Dr Ekwow Spio-Garbrah said while the President had every right to contest the next elections, he must be guided by the example of former South African President Nelson Mandela who served only one term and earned the respect of many the world over.

Speaking on Joy FM’s Super Morning Show, Mr Spio-Garbrah said the view that every president must necessarily serve their two four-year terms to be successful was a myth.

The former Communications Minister advised the president to look into the mirror and decide whether it was in his interest to seek re-election.

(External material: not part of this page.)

MN12-SX gives a neutral Te vacancy (5-fold site) in Pb1 Te4 Y2 (space group P-1, no. 2) (35-atom host supercell) a theoretical widest gap near the Fermi level of 0.957 eV.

He asserted that some people in government and others who to him, their survival depended largely on the president remaining in office may – in an effort to protect their interest and keep the taps from which resources and government largesse flow, pressurise the president to contest the elections in 2012. That, he said, could not be discounted at all.

Dr Spio-Garbrah, who failed in his bid to become his party’s flag bearer in 2006, would not be drawn into the conflict within the ruling party, and said he did not want to aggravate the current flame in the party.

Whether President Mills or former First Lady, Nana Konadu Agyemang Rawlings, emerges the party’s flag bearer, Dr Spio-Garbrah believes the NDC would go into next year’s election fractured, badly bruised and limping towards defeat, if urgent measures were not put in place to mend the cracks and deal with the increasing discontent and disillusionment within the rank and file of the party.

Many, he intimated, were those who felt betrayed, marginalised, abused, misused, under-utilised and bitter, so everything must be done to placate them, if the party was to rise above its current challenges.

The precarious position of the NDC going into the 2012 elections, he argued, had been worsened by the government’s failure to successfully prosecute any of the people the party accused of corruption while it was in opposition.

That situation, for him, created doubts about the party’s sincerity in the minds of Ghanaians when it charged its opponents of wrongdoing.

He said the petty squabbles in the party must stop and a family meeting must be called to settle the differences between party members.

Leaders of the NDC, he indicated, had a duty to be honest, frank, courteous, deferential and friendly in their dealings with each other.